** Problem to solve **
The answer must be a single number: the count of lines in these records that hold "Poisson".

···

SrCu₂GeSb₂ [P-3m1], (0001)-plane biaxial strain: +2%
functional: PET-MAD-S 1.6 (machine-learned potential)
V/N: 23 Å3/atom

Hf₃Co₂Ni₂Si₅ [Pmm2]
functional: r²SCAN
V/N: 15 Å3/atom

Ti₃MnPt₁₂ [Im-3m]
functional: PBEsol
ΔEf: -0.8 eV/atom

rock salt titanium carbide
functional: MS-B86bl
theoretical energy band gap: 0.0 eV

Pd₂CuGa [P4/mmm], (001)-plane biaxial strain: -1.6%
functional: r²SCAN
average DOS within approximately ±0.2 eV of the Fermi level: 0.183 states/eV per atom
strain-induced change in total energy: 4.177 meV atom⁻¹
mean biaxial stress (tension positive): -2.920 GPa

copper germanium selenide (Cu₂GeSe₃) [Cmc2₁], (010)-plane biaxial strain: -1.5%
functional: PBEsol
V/N: 21 Å3/atom
lab value: unstrained Cu2GeSe3 (Cc): volume = 21.48 Å³/atom (293 K, diffraction)

bismuth monotelluride (BiTe) [Fm-3m]
functional: HSE06
remark: doubtful: it includes the strain energy of another functional's geometry
ΔEf: 0.0 eV/atom
lab value: BiTe (P-3m1): formation enthalpy = -34 kJ/mol (298 K, EMF of concentration cells)

C₂H₆Cd [P2₁/c]
functional: HSE06+D3(BJ)
me*: 0.80 m_e

CoNiAl₆ [R3m]
functional: SevenNet-0 (machine-learned potential)
polycrystalline shear modulus in the Voigt-Reuss-Hill approximation: 31.73 GPa
polycrystalline Young's modulus (Hill): 85.54 GPa
single-crystal elastic constant C11: 157.8 GPa
single-crystal elastic constant C12: 87.07 GPa
single-crystal elastic constant C13: 62.20 GPa
single-crystal elastic constant C33: 121.0 GPa

Co₃Ni [Pm-3m], external pressure of 8 GPa
functional: CHGNet 0.3.0 (machine-learned potential)
enthalpy relative to the P-6m2 phase: 10.49 meV atom⁻¹

Mg2SnGeP4 [I-4]
functional: MACE-MPA-0 (machine-learned potential)
V/N: 24 Å3/atom

ZnSe [R-3m]
functional: rev-vdW-DF2
V/N: 25 Å3/atom
lab value: ZnSe (F-43m): volume = 22.76 Å³/atom (diffraction)

Heusler FeCo₂Ga, external pressure of 6 GPa
functional: PBEsol
single-crystal elastic constant C12: 206.0 GPa
single-crystal elastic constant C44: 161.7 GPa
highest spin moment of any atom: 2.695 μ_B
Poisson's ratio (Voigt–Reuss–Hill average): 0.310
longitudinal sound velocity vl (polycrystalline): 6.431 km s⁻¹
transverse elastic wave velocity in the polycrystal: 3.372 km s⁻¹

Pt₂Pd₂Co₅ [C2/m]
functional: PBEsol
mean bond length between the Co site and its 12 nearest neighbours: 2.581 Å

PbCd2ZnSe4 [Cm]
functional: HSE06
V/N: 29 Å3/atom

ZrPt₅Co₂ [I4/mmm], AFM stacking of FM (100) layers
functional: r²SCAN
V/N: 15 Å3/atom

Ba₄PbBr₁₀ [I4/m]
functional: r²SCAN
remark: doubtful
harmonic average of the effective mass of holes over crystal directions: 1.050 m_e

Ti₃TaAl₂N₂ [P-3m1], under uniaxial strain of -1.5% in the [11-20] direction, other dimensions fixed
functional: PBEsol
average DOS within approximately ±0.4 eV of the Fermi level: 0.379 states/eV per atom
strain-induced change in total energy: 3.285 meV atom⁻¹
uniaxial stress (tension positive): -5.378 GPa

ilmenite-type cadmium metastannate, -1.2% uniaxial deformation along [1-100]
functional: GW (G₀W₀@HSE06)
theoretical minimum direct band gap: 3.205 eV
lab value: unstrained CdSnO3 (ilmenite, R-3): band gap = 3.07 eV

Zr₂Co₃Ni [R-3m], (10-10)-plane biaxial strain: -0.75%
functional: HSE06
V/N: 13 Å3/atom

TaNb₃C₂N₂ [P3m1]
functional: GAM
ΔEf: -0.1 eV/atom

Sc₂Pd₃Ag [P4mm]
functional: LAK
remark: doubtful: it includes the strain energy of another functional's geometry
ΔEf: -0.6 eV/atom

C₃H₇NO₂ [P-1]
functional: HSE06+D3
remark: doubtful: two programs disagree under rVV10
length of lattice vector c: 7.348 Å

HfNb₃Co₈Al₄ [Pm-3m]
functional: AM05
magnetization M: 0.4 μ_B/atom

BeMg4Te5 [I-4]
functional: PBEsol
remark: without LO-TO splitting
ω_max(Γ): 421 1/cm

NbAs2 [C2/m], started as C2/m
functional: r²SCAN
V/N: 18 Å3/atom
lab value: volume = 18.01 Å³/atom (295 K, diffraction)

TiCrIrZn [F-43m], spins parallel
functional: LDA
V/N: 13 Å3/atom

zirconium trisulfide (ZrS₃) [Cmcm], external pressure of 3 GPa
functional: r2SCAN+D3(BJ)
me*: 0.78 m_e

RuFeIr6 [P4/mmm]
functional: PET-OMat-S (machine-learned potential)
polycrystalline shear modulus in the Voigt-Reuss-Hill approximation: 191.2 GPa
polycrystalline Young's modulus (Hill): 454.9 GPa
Poisson's ratio (Voigt–Reuss–Hill average): 0.190
longitudinal sound velocity vl (polycrystalline): 5.092 km s⁻¹
transverse elastic wave velocity in the polycrystal: 3.151 km s⁻¹
Debye temperature (elastic): 428.0 K

Mg2ZrTiO6 [R3], +3% biaxial strain in the (11-20) plane
functional: SevenNet-0 (machine-learned potential)
strain-induced change in total energy: 15.47 meV atom⁻¹
mean biaxial stress (tension positive): 7.035 GPa

VCu₃ [Pmmn]
functional: PET-OMat-S (machine-learned potential)
bulk modulus K: 148 GPa

Hf2PtSe6 [R-3]
functional: evGW0@r2SCAN
theoretical minimum direct band gap: 2.026 eV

···

** Reply **
2